The operation comes after a series of spectacular raids by suspected Taliban militants on foreign military supply depots in northwest Pakistan earlier this month in which hundreds of NATO and US-led coalition vehicles were destroyed.
Pakistani security forces sent tanks, helicopter gunships and artillery units into the lawless Khyber tribal region on the Afghan border before dawn, the area’s administrator Tariq Hayat told reporters in Peshawar.
“We have launched an operation against militants and armed groups in Jamrud,” the gateway to the Khyber Pass, Hayat said.

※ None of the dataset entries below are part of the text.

tetragonal Ta4W2Zr3 (101) (No. 139) by ML-r2SCAN → surface formation energy 2.44 J/m²
cubic VMg (111) (No. 221) by ML-r2SCAN → surface formation energy 1.39 J/m²
monoclinic C4H8Br2N4 (001) (No. 14) by ML-r2SCAN → surface formation energy 0.11 J/m²
tetragonal Sm2Ru5Ga9 (103) (No. 139) by ML-r2SCAN → surface formation energy 1.68 J/m²
hexagonal Hf3Al (10-10) (No. 194) by ML-r2SCAN → surface formation energy 2.03 J/m²
orthorhombic TaW2 (001) (No. 69) by ML-r2SCAN → surface formation energy 3.23 J/m²
orthorhombic CsLiLa2O4 (101) (No. 63) by ML-r2SCAN → surface formation energy 0.59 J/m²
hexagonal CaAl4Ni (11-21) (No. 187) by ML-r2SCAN → surface formation energy 1.14 J/m²
Cu7Al (I4/mmm), (102) surface by ML-r2SCAN → surface formation energy 1.72 J/m²
cubic CaMg12Cd3Se16 (321) (No. 217) by ML-r2SCAN → surface formation energy 0.65 J/m²
rhombohedral SrNi4As2 (11-29) (No. 166) by ML-r2SCAN → surface formation energy 1.09 J/m²
Ru2MgB (P63/mmc), (20-21) surface by ML-r2SCAN → surface formation energy 1.99 J/m²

The main highway linking Peshawar to the border town of Torkham has been shut down until the operation is complete, he said, adding: “Supplies to NATO forces have temporarily been suspended.”
“This is a giant operation. It will continue until we achieve our objective,” Hayat said, adding that the operation could be expanded beyond the area near Jamrud — located between Peshawar and Torkham — if necessary.
The Khyber tribal area official said the operation was aimed at putting a stop to attacks on NATO supply vehicles, as well as a spate of kidnappings for ransom in the tribal badlands, where Taliban and al-Qaeda militants are active.
“We have 26 targets — we will eliminate their hideouts,” Hayat said, adding that three people had been injured so far, including a security official.
The bulk of the supplies and equipment required by NATO and US-led forces battling the Taliban insurgency in Afghanistan is shipped to Pakistan’s largest port, Karachi, in the south.
From there, the containers of food, fuel, vehicles and munitions are taken by truck to depots outside Peshawar before being transported to Afghanistan via the Khyber Pass.
But the fabled road passes through the heart of Pakistan’s lawless tribal zone, where extremists sought refuge after Afghanistan’s hardline Taliban regime was ousted in a US-led invasion at the end of 2001.
Two weeks ago, several haulage companies in Pakistan refused to ply the 50km route, saying the security of their drivers could not be ensured.
But the NATO-led International Security Assistance Force (ISAF) downplayed the significance of the move by the Khyber Transport Association, saying it was continuing to receive supplies.
“We continue to monitor the impact of that. It is not our only means of [getting] supplies,” an ISAF spokesman, British Royal Navy Captain Mark Windsor, said.